One cycle. Let us now deal with the case that the connected component of x contains one cycle. It is tempting to say that cuckoo hashing fails in this case, but it does not. Here is what might happen to the update path in case a cycle is part of the component (see figure):

the path luckily avoids the cycle and finds a free location without intersection itself. Cool.
the path reaches B[g(x)], which is occupied by some key y. Note that this has closed the cycle through the x edge, but the x edge is not actually traversed. Following y to A[h(y)] must eventually reach a free spot (no more cycles).
the path intersects itself. Then, it will start backtracking, flipping elements back to their position before Insert(x). Eventually, it reaches A[h(x)], where the algorithm had originally placed x. Following the normal cuckoo rules, x is moved to B[g(x)] and the exploration from there on must find an empty spot.

As before, we want to show that an update takes time k with probability 2^-Ω(k). In cases 1 and 2, we can simply apply the encoding from before, since the path is simple. In case 3, let ℓ be the number of edges until the path meets itself. The number of edges after B[g(x)] is at least k-2ℓ. Thus, we have a simple path from x of length max{ℓ, k-2ℓ} = Ω(k), so the old argument applies.

Two cycles. We now arrive at the cases when cuckoo hashing really fails: the bipartite graph contains as a subgraph (1) a cycles with a chord; or (2) two cycles connected by a path (possibly a trivial path, i.e. the cycles simply share a vertex).

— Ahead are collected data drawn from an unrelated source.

Simulation summary

formula & space group & case & method & result & experimental value \\
\hline
Li$_2$ZrWO$_6$ & R3, No. 146 & substitutional vanadium impurity at the tungsten site, 1 out of 4 & GGA-PBEsol & a 5.150 angstrom; c 13.84 angstrom; average nearest-neighbor distance at the 6-coordinate dopant site 1.895 angstrom; relative change in volume per atom -0.756 % & - \\
sudburyite (PdSb) & P63/mmc & - & GGA-PBEsol & a 4.087 angstrom; c 5.573 angstrom & a = 4.078, c = 5.591 Å (NiAs type) \\
Cd4Se3Te & P3m1 & In substituting for Cd (site 2 of 4), 1 in 16 & r2SCAN meta-GGA & a 4.426 angstrom; c 14.52 angstrom; average nearest-neighbor distance at the 4-coordinate dopant site 2.786 angstrom; relative change in volume per atom 1.109 % & - \\
GaSc3N4 & Cm & - & GGA-PBE & a 11.22 angstrom; b-axis length 3.578 angstrom; c 6.361 angstrom; mass density 4.111 g cm⁻³; average nearest-neighbour interatomic distance 2.058 angstrom; mean Sc–neighbor distance (4 nearest neighbors) 2.144 angstrom & - \\
YInO$_3$ & R3c, No. 161 & substitutional cerium impurity at the indium site, 12.5% Ce substitution & GGA-PBEsol & a 5.674 angstrom; c 14.83 angstrom; average nearest-neighbor distance at the 6-coordinate dopant site 2.301 angstrom; relative change in volume per atom 2.040 % & - \\
Ge2N2O & Cmc21 & - & GGA-PBEsol & a 9.343 angstrom; b-axis length 5.784 angstrom; c 5.128 angstrom & a = 9.312, b = 5.755, c = 5.105 Å (diffraction, on the paper's own axes) \\
ordered Al$_{0.75}$Ga$_{0.25}$N & Pm$\bar{3}$m, No. 221 & substitutional titanium impurity at the gallium site, 1 out of 4 & GGA-PBEsol & a 4.103 angstrom; average nearest-neighbor distance at the 6-coordinate dopant site 2.073 angstrom; relative change in volume per atom 0.562 % & - \\
Sr$_2$TiRuO$_6$ & P4/mmm, No. 123 & substitutional nitrogen impurity at the oxygen site (next to 2 Ru), 8.33% N substitution & GGA-PBE & a 5.615 angstrom; c 3.891 angstrom; average nearest-neighbor distance at the 2-coordinate dopant site 1.777 angstrom; relative change in volume per atom 0.285 % & - \\
1T-PtS$_2$ & - & - & rev-vdW-DF2 & a 3.587 angstrom; c 4.882 angstrom; mass density 7.912 g cm⁻³; average nearest-neighbour interatomic distance 2.404 angstrom; mean interlayer spacing ⟨d⟩ 4.882 angstrom & a = 3.54, c = 5.02 Å (CdI2 type (C6)), density = 7.66 g/cm³ (hexagonal, powder) \\
CuTe & - & sheet & r2SCAN meta-GGA & a 3.247 angstrom; b-axis length 4.003 angstrom; vertical distance between the top and bottom atoms 3.797 angstrom & - \\
MoSTe & P-3m1 & Se substituting for S, 1 in 8 & PBE+D3(BJ) & a 3.322 angstrom; c 12.96 angstrom; average nearest-neighbor distance at the 3-coordinate dopant site 2.540 angstrom; relative change in volume per atom 0.835 % & - \\
InBi & P63/mmc & - & GGA-PBE & a 4.333 angstrom; c 7.841 angstrom; mass density 8.435 g cm⁻³; average nearest-neighbour interatomic distance 3.178 angstrom; minimum nearest-neighbour distance 3.178 angstrom & - \\
Sn2S3Se & P3m1 & Br substituting for S (site 3 of 3), 1 in 12 & PBE+D3(BJ) & a 3.732 angstrom; c 11.89 angstrom; average nearest-neighbor distance at the 3-coordinate dopant site 2.878 angstrom; relative change in volume per atom 2.781 % & - \\
cubic ZrC & - & - & GGA-PBEsol & a 4.668 angstrom; mass density 6.743 g cm⁻³; average nearest-neighbour interatomic distance 2.334 angstrom; minimum nearest-neighbour distance 2.334 angstrom & a = 4.7 Å, density = 6.73 g/cm³ (cubic, 293 K) \\
ordered Hf$_{0.25}$Zr$_{0.75}$O$_2$ & I$\bar{4}$2m, No. 121 & substitutional fluorine impurity at the oxygen site (next to 1 Hf and 1 Zr), 1 out of 16 & GGA-PBE & a 5.185 angstrom; c 10.40 angstrom; average nearest-neighbor distance at the 2-coordinate dopant site 2.232 angstrom; relative change in volume per atom 0.834 % & - \\
δ-TiH2 & Fm-3m & Hf substituting for Ti, 1 in 16 & r2SCAN meta-GGA & a 4.430 angstrom; average nearest-neighbor distance at the 8-coordinate dopant site 1.986 angstrom; relative change in volume per atom 1.408 % & - \\
TaMoSe$_4$ & P$\bar{6}$m2, No. 187 & - & PBE+D3(BJ) & a 3.352 angstrom; c 12.65 angstrom & - \\
La$_2$SnS$_5$ & Pbam, No. 55 & substitutional bismuth impurity at the tin site, 1 out of 4 & GGA-PBE & a 7.870 angstrom; b-axis length 11.46 angstrom; c 4.091 angstrom; average nearest-neighbor distance at the 6-coordinate dopant site 2.782 angstrom; relative change in volume per atom 1.016 % & - \\
BaSnZr$_2$O$_6$ & Pmm2, No. 25 & substitutional gold impurity at the tin site, 1 out of 4 & r2SCAN meta-GGA & a 4.184 angstrom; b-axis length 8.497 angstrom; c 4.187 angstrom; average nearest-neighbor distance at the 4-coordinate dopant site 2.345 angstrom; relative change in volume per atom 0.849 % & - \\
SrPd2PAs & P4mm & K substituting for Sr, 16.7% K & GGA-PBE & a 4.284 angstrom; c 5.335 angstrom; average nearest-neighbor distance at the 16-coordinate dopant site 3.373 angstrom; relative change in volume per atom 0.027 % & - \\
ordered Si$_{0.5}$Ge$_{0.5}$ & Imm2, No. 44 & substitutional arsenic impurity at the germanium site, -1% biaxial strain in the (001) plane ({100} in the parent tetragonal cell), 1/16 doping & GGA-PBEsol & a 3.877 angstrom; b-axis length 6.706 angstrom; c 6.885 angstrom; average nearest-neighbor distance at the 4-coordinate dopant site 2.451 angstrom; relative change in volume per atom 0.244 % & - \\
BiSbS$_2$I$_2$ & Pmc2$_1$, No. 26 & substitutional tin impurity at the bismuth site, 1 out of 4 & PBE+D3(BJ) & a 4.075 angstrom; b-axis length 10.18 angstrom; c 8.451 angstrom; average nearest-neighbor distance at the 3-coordinate dopant site 2.631 angstrom; relative change in volume per atom -0.385 % & - \\
Mg$_6$SnAs & Amm2, No. 38 & substitutional silver impurity at the magnesium site (next to 10 Mg and 2 Sn), 4.17% Ag substitution & GGA-PBEsol & a 5.028 angstrom; b-axis length 5.973 angstrom; c 11.59 angstrom; average nearest-neighbor distance at the 12-coordinate dopant site 3.095 angstrom; relative change in volume per atom -1.085 % & - \\
AlN & Fm-3m & - & GGA-PBE & a 4.076 angstrom & a = 4.045 Å (powder) \\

From the figure we see that, by removing two edges, we can always turn the bad subgraph into two paths starting at x. We first encode those two paths as above, saving Ω(k), where k=size of the subgraph. Now we can add to the encoding the two infringing edges. For each, we can specify its identity with lg n bits, and its two end points with O(lg k) bits (a lower order loss compared to
the Ω(k) saving). In return, we know their two hash codes, which are worth 4lg b bits. Thus, the overall saving is at least 2lg n bits.

We have shown that an insertion fails with probability O(1/n²). By a union bound, cuckoo hashing will handle any fixed set of n elements with probability 1-O(1/n).

This bound is actually tight. Indeed, if three keys x,y,z have h(x)=h(y)=h(z) and g(x)=g(y)=g(z), then cuckoo hashing fails (this is the simplest obstruction subgraph). But such a bad event happens with probability (n choose 3)·b² / b⁶ = Θ(1/n).

Better Guarantees for Chaining and Linear Probing

Last time we showed that chaining and linear probing enjoy O(1) expected running times per operation. However, this guarantee is fairly weak, and certainly does not explain the popularity of the schemes. If you had a computation that was expected to run for 4 hours, would you be happy to hear, say, that it might take 10 hours with 10% probability?

Worst case w.h.p. So, what bound can be put on the running time that hold with high probability? For chaining, simply apply the Chernoff bound. Given that a bin contains μ=O(1) elements in expectation, the probability that it contain Z elements is at most e^Z-μ / (μ/Z)^Z = (O(1)/Z)^Z. To make this be n^-c, set Z=Θ(lg n/lglg n).

Observe that this bound is tight. There are (n choose Z) ≈ n^Z/Z! combinations of keys that can land in a designated bin, and some Z keys land there with probability b^-Z=(2n)^-Z. Thus, in expectation, at least one bin will see Z=Ω(lg n/lglg n) elements.

For linear probing, we can also reduce this to a balls-in-bins analysis, by defining a bin as L=O(lg n) consecutive locations in the array. In the running example b=2n, such a bin is full when Z=2μ=L. By Chernoff, this happens with probability e^Z-μ / (μ/Z)^Z = (e/4)^L/2. Thus, the maximal run in O(lg n) w.h.p. Again, this is tight by a direct calculation.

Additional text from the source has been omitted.